In the 1950s, only a few U.S. products faced international competition, speaker David Gergen said, citing statistics from the Washington-based Institute for International Economics.
Today, 70 percent of U.S. products compete with foreign-made products, said the U.S. News & World Report editor and former presidential adviser.
"The reality is that U.S. businesses have to be competitive in the international marketplace," Mr. Gergen said.
The seminar at Stouffer's Harborplace Hotel, co-sponsored by the Baltimore law firm Frank, Bernstein, Conaway & Goldman and Georgetown University's Center for International Business and Trade, focused on the practical aspects of selling and manufacturing products in the 12 member countries of the European Community as they move rapidly toward economic integration in 1992.
Several speakers said that exporting can be difficult for small- and medium-sized businesses.
"It's a daunting experience," said George Muller, deputy director of theCommerce Department's Office of Export Trading Company Affairs.
But businesspeople in the audience said they were encouraged by statistics showing that consumer sales within the European Community are reaching more than half a billion dollars a year.
Marketing to Europe "is something that small businesses, given the right approach, will be able to benefit from and participate in," said Doris H. Powers, president of Shielding Technologies Inc., an Aberdeen-based engineering company.

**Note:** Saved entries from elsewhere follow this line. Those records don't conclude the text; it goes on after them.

First-principles data

Compound & Symmetry & Theory & Result \\
\hline
tetragonal LuGeS & P4/nmm, #129 & r2SCAN+SOC & ΔE$_{f}$ -1.45 eV/atom \\
trigonal scandium aluminum nitride Sc$_{5}$AlN$_{6}$ & P-3m1, #164 & r²SCAN & cell length a 3.141 Å; lattice parameter c 15.35 Å; density 4.251 g/cm³; avg. NN distance r$_{NN}$ 2.211 Å \\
Computed values

Within DFT (r2SCAN), interstitial carbon in the asymmetric Σ75 52.2° grain boundary (3 4̄ 0)/(2 1̄1 10) of body-centred cubic molybdenum (140 sites prescreened with a machine-learned potential, this one at rank 87 from the most stable, 0.67 solute atoms per square nanometre) (remark: not checked against measurements) is found to have a segregation energy, E_seg = E(segregated) − E(most stable site in bulk Mo) of -0.60 eV.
Calculated properties

AgF6RbZr [P312, no. 149] | DFT-r2SCAN | V/N 20 Å³/atom
Y2ZrN3 [P-3m1] | DFT-HSE06 (remark: without LO-TO splitting) | highest-frequency Γ mode without LO–TO splitting 520 cm⁻¹
BiF2O2Y [P-4m2, no. 115] | TM | V/N 14 Å³/atom
tantalum phosphide [I41md, no. 109], (001) biaxial strain, ε = +0.8% | MACE-MPA-0 (machine-learned potential) | V/N 16 Å³/atom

{"formula": "Au2In", "sg": "Cmcm", "xc": "vdW-DF3-opt1", "DOS within ~0.2 eV of EF [states/eV per atom]": 0.341}
{"formula": "BaSrAg2Ga2", "sg": "P-3m1", "xc": "r2SCAN+SOC", "DOS within ~0.2 eV of EF [states/eV per atom]": 0.856}
{"formula": "GeSiC", "sg": "P3m1", "case": "at 3 GPa", "xc": "r2SCAN meta-GGA", "DOS within ~0.2 eV of EF [states/eV per atom]": 0.174, "directionally averaged bare plasma frequency [eV]": 4.268, "ab-plane unscreened plasma frequency [eV]": 4.529, "intraband plasma frequency ωp (E ∥ c) [eV]": 3.690, "directionally averaged resistivity–mean free path product [10⁻¹⁶ Ω m²]": 21.02, "basal-plane ρλ [10⁻¹⁶ Ω m²]": 19.45}
{"formula": "Zn4Co3Rh", "sg": "P4/mmm", "xc": "PBEsol+SOC", "DOS within ~0.2 eV of EF [states/eV per atom]": 1.301, "maximum local spin moment [μB]": 0.984, "largest absolute orbital contribution to an atom's magnetic moment [μB]": 0.106}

[r2SCAN] YMnTi₂O₆ (P4₂/nmc, No. 137): shear modulus = 88 GPa, Young's modulus = 232 GPa
[r2SCAN] ThCu₄Cd (F4̄3m, No. 216): shear modulus = 47 GPa, Young's modulus = 124 GPa
[r2SCAN] NiAg27In4 (Pm-3m): shear modulus = 29 GPa, Young's modulus = 80 GPa
[r2SCAN] ScRh₃Ge₂ (P6₃/mmc, No. 194): shear modulus = 69 GPa, Young's modulus = 184 GPa
[r2SCAN] WB₂O₆ (Pmn2₁, No. 31): shear modulus = 27 GPa, Young's modulus = 59 GPa
[r2SCAN] V₃B₄ (Immm, No. 71): shear modulus = 249 GPa, Young's modulus = 583 GPa
[r²SCAN+rVV10] CsNi₃In₅ (P6/mmm, No. 191): shear modulus = 24 GPa, Young's modulus = 59 GPa
[r2SCAN] NiHf₃S₆ (I4₁/amd, No. 141): shear modulus = 40 GPa, Young's modulus = 104 GPa
[r2SCAN] barium platinate (Pnma, No. 62): shear modulus = 39 GPa, Young's modulus = 100 GPa
[r2SCAN] Be₂GeSiAs₄ (I4̄, No. 82): shear modulus = 61 GPa, Young's modulus = 142 GPa
[r2SCAN] K₂TaNbO₆ (P1̄, No. 2): shear modulus = 23 GPa, Young's modulus = 59 GPa
[r²SCAN+rVV10] Li₄Hg₂₉Mn₂Se₃₂ (Cmm2, No. 35): shear modulus = 12 GPa, Young's modulus = 32 GPa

First-principles data

## Pd5Zn2In (No. 55)
r2SCAN results
Pd 4d partial density of states at the Fermi level per eV per Pd atom: 0.18
Zn 3d partial density of states at the Fermi level per eV per Zn atom: 0.009
In 5s partial density of states at the Fermi level per eV per In atom: 0.046
In 5p partial density of states at the Fermi level per eV per In atom: 0.41

## TiV4Al (No. 65)
r2SCAN results
Ti 3d partial density of states at the Fermi level per eV per Ti atom: 0.85
V 3d partial density of states at the Fermi level per eV per V atom: 0.75
Al 3p partial density of states at the Fermi level per eV per Al atom: 0.21

## Ni2Rh3Pt4 (C2/m)
r2SCAN results
Ni 3d partial density of states at the Fermi level per eV per Ni atom: 1.27
Rh 4d partial density of states at the Fermi level per eV per Rh atom: 1.30
Pt 5d partial density of states at the Fermi level per eV per Pt atom: 0.87

## YMo2Ge2C (No. 123)
r2SCAN results
Y 4d partial density of states at the Fermi level per eV per Y atom: 0.36
Mo 4d partial density of states at the Fermi level per eV per Mo atom: 0.92
Ge 4s partial density of states at the Fermi level per eV per Ge atom: 0.024
Ge 4p partial density of states at the Fermi level per eV per Ge atom: 0.20
C 2p partial density of states at the Fermi level per eV per C atom: 0.21

## Ca3AgAu2 (Cmmm)
r2SCAN results
Ca 3d partial density of states at the Fermi level per eV per Ca atom: 0.75
Ag 4d partial density of states at the Fermi level per eV per Ag atom: 0.032
Au 5d partial density of states at the Fermi level per eV per Au atom: 0.049

## Cr6RuSi (No. 200)
r2SCAN results
Cr 3d partial density of states at the Fermi level per eV per Cr atom: 0.20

Bombproof panels designed by Shielding Technologies are already being used by airport security teams in the Middle East, Mrs. Powers said. "We're definitely considering joint venture possibilities in Europe now," she said.
Europe is already a booming market for Baltimore Aircoil Co., which has plants in the United Kingdom, Belgium and Italy, and has just begun a distribution operation in Spain, said Chris Vissers, general counsel for the Baltimore-based manufacturer of air-conditioning and heating equipment.
Smaller companies, however, "are often so involved in the day-to-day demands of business that they don't have the manpower to tend to exporting," said Mr. Vissers, whose company has 1,500 employees worldwide. "Sometimes they need a specialist" to handle exporting needs, he said.